══ SUPPLIED PASSAGE ══

It turned out I was wrong. Of the teams I spoke with who are practicing Continuous Delivery, the vast majority were not practicing Continuous Deployment. Let’s explore why that might be.

NOTE: This visual from the wonderful book Accelerate illustrates how engineering practices can drive organizational outcomes in more detail.

Continuous Delivery vs. Continuous Deployment

First up, let’s define some terms. Continuous Delivery is a set of practices built around a central principle: your code is always kept in a deployable state. You should be comfortable with any change that lands on your mainline integration branch being deployed to production. The aim of Continuous Delivery is to make production changes safe and routine. Deploying to prod should be a boring non-event that is performed as often as needed.

Continuous Deployment takes these ideas and pushes them further. Rather than each change on mainline being potentially deployable, each change is automatically deployed, with no human intervention, as soon as it passes automated quality checks. A crazy-sounding idea, but one that many organizations have had success with, for over a decade now.

These two concepts are closely related — Continuous Deployment is a specific application of Continuous Delivery practices — and they are sometimes confused with one another (sharing the same “CD” acronym probably doesn’t help matters). Some people say “Continuous Deployment” when they mean “Continuous Delivery”, and some people think that Continuous Delivery implies Continuous Deployment.

═══

* **ACTIVITY**
Using the passage on Continuous Delivery and Continuous Deployment, answer each of the following briefly.
1. Which book is the source of the visual mentioned in the note?
2. What is the stated aim of Continuous Delivery?
3. Which acronym do the two concepts share?

══ EXTRACTED RECORDS ══

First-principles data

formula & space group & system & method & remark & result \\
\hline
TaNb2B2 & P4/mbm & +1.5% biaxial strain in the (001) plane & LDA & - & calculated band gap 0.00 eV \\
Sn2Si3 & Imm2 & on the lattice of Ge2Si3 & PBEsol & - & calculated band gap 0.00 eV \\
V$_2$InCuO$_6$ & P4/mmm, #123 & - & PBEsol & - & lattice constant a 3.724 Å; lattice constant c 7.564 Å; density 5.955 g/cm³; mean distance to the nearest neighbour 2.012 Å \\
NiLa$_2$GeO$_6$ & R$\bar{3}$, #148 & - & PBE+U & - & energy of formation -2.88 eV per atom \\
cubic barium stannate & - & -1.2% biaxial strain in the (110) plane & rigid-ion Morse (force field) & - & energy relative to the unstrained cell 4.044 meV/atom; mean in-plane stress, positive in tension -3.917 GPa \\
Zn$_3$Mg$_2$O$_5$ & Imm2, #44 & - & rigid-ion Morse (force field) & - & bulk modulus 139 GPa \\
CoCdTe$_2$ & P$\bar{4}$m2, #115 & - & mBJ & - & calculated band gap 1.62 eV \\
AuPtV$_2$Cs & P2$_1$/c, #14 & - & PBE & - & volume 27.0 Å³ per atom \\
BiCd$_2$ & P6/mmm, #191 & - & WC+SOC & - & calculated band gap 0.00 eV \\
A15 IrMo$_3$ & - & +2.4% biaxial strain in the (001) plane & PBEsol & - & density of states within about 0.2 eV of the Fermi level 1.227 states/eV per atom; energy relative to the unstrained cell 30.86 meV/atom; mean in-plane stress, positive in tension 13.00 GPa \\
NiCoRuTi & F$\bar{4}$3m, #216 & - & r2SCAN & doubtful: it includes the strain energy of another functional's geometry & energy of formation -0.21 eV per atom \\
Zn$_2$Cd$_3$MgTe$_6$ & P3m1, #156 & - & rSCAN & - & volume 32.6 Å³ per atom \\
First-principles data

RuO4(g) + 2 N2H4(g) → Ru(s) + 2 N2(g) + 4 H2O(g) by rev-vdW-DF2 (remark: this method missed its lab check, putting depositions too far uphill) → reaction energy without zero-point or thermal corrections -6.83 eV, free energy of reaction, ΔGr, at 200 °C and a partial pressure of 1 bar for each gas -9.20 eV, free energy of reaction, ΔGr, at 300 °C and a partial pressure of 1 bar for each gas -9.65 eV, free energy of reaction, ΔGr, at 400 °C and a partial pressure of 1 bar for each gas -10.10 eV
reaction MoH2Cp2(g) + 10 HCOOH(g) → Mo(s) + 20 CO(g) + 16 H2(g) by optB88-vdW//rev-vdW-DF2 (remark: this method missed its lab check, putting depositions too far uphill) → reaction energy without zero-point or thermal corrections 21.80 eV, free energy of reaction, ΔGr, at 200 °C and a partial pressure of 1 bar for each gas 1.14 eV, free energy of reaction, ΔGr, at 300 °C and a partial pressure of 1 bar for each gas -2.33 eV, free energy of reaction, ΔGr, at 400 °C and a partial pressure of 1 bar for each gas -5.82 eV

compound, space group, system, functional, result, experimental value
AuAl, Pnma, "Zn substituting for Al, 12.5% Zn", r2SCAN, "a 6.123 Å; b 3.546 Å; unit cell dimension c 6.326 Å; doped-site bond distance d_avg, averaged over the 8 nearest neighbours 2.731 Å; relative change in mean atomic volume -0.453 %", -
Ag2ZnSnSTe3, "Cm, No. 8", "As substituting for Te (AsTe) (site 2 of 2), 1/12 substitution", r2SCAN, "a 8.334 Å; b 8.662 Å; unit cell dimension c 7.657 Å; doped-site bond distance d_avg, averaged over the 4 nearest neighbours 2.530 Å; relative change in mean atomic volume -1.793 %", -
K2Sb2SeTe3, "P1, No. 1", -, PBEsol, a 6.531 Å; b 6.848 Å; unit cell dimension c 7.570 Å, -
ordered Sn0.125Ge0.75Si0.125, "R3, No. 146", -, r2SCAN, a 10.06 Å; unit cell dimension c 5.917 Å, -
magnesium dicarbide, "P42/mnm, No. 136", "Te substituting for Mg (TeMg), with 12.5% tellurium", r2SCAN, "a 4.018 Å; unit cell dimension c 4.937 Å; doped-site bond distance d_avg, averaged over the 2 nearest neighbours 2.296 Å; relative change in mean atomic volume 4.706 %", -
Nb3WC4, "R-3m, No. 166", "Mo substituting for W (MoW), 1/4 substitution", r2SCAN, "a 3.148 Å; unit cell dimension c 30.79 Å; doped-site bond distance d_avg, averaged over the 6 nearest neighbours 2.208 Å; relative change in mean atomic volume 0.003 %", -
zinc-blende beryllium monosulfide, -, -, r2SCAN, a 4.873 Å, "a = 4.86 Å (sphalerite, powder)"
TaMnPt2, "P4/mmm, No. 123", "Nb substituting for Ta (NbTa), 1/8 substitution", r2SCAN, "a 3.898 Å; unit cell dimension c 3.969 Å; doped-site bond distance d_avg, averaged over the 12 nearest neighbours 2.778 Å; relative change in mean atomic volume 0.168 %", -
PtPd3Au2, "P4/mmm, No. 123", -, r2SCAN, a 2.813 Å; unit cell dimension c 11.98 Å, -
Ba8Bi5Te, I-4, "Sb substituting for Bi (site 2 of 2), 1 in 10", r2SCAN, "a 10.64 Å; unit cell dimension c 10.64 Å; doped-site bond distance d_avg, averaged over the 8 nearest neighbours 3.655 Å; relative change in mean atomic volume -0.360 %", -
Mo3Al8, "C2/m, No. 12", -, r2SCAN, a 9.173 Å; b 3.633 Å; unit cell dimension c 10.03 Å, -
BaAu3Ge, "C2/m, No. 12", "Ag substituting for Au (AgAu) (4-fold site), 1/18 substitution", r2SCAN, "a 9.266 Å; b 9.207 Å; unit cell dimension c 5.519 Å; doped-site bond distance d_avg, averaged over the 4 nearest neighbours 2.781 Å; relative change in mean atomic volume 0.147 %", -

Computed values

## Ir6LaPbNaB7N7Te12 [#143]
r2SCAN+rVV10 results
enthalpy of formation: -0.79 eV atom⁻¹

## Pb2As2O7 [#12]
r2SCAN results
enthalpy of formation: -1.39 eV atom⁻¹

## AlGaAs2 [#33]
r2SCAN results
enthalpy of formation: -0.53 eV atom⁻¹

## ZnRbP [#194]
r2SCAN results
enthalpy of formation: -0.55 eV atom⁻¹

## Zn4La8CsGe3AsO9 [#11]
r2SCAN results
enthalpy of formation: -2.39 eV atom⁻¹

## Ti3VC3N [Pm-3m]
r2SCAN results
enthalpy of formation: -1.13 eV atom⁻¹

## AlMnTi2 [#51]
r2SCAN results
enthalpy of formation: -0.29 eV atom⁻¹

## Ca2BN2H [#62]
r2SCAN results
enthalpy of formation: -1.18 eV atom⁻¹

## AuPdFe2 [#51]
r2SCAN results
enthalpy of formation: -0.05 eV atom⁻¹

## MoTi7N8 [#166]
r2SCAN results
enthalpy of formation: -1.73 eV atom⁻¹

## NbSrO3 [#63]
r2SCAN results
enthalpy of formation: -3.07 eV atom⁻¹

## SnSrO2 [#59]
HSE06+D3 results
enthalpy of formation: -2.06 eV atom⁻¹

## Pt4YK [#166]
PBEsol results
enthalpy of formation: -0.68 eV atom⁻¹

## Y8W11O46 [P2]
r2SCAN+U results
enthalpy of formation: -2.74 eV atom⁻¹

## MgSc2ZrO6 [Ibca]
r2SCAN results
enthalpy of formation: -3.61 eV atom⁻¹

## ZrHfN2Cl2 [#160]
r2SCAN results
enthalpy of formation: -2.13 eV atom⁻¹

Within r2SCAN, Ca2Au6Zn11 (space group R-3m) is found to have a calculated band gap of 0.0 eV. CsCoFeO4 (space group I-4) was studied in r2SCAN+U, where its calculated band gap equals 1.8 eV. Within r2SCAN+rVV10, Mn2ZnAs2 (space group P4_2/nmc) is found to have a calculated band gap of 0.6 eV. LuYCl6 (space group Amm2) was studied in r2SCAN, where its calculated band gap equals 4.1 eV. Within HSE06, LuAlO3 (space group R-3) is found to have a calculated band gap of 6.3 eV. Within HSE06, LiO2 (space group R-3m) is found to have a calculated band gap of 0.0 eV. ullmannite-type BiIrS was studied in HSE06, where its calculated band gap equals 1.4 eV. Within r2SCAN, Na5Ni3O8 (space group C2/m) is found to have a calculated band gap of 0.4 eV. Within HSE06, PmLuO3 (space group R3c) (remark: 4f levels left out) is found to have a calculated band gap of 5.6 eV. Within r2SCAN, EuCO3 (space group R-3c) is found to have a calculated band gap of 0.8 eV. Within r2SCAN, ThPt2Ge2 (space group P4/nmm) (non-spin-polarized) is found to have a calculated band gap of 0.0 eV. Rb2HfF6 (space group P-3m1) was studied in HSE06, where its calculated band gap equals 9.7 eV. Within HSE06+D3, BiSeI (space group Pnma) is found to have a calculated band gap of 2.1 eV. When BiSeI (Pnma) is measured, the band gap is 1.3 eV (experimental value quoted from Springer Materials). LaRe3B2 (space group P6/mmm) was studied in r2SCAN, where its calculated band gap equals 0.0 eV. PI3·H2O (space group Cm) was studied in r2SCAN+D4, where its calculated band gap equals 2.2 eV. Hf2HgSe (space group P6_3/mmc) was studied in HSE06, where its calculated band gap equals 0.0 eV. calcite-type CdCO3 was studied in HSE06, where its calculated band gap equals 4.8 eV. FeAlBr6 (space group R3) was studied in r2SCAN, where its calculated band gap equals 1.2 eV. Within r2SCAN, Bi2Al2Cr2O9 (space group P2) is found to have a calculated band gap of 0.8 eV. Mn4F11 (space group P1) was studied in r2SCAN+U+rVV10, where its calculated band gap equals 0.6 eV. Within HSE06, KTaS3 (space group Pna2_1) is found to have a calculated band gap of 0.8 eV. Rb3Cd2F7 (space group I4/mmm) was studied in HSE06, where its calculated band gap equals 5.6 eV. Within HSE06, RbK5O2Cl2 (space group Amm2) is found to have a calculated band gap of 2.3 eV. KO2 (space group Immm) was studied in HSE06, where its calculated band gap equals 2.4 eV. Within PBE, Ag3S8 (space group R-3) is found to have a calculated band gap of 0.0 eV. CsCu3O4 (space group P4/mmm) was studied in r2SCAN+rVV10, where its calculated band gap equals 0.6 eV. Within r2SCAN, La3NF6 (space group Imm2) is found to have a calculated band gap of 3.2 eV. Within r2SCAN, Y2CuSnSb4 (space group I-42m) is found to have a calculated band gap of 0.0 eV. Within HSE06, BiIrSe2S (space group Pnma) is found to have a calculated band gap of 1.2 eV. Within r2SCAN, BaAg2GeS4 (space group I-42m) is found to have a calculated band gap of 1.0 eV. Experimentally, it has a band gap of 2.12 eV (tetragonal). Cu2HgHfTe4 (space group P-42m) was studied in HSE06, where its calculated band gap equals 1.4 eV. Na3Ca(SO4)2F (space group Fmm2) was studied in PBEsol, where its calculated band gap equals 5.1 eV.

═══

* **TASK OUTPUT**
1. Accelerate
2. To make production changes safe and routine
3. "CD"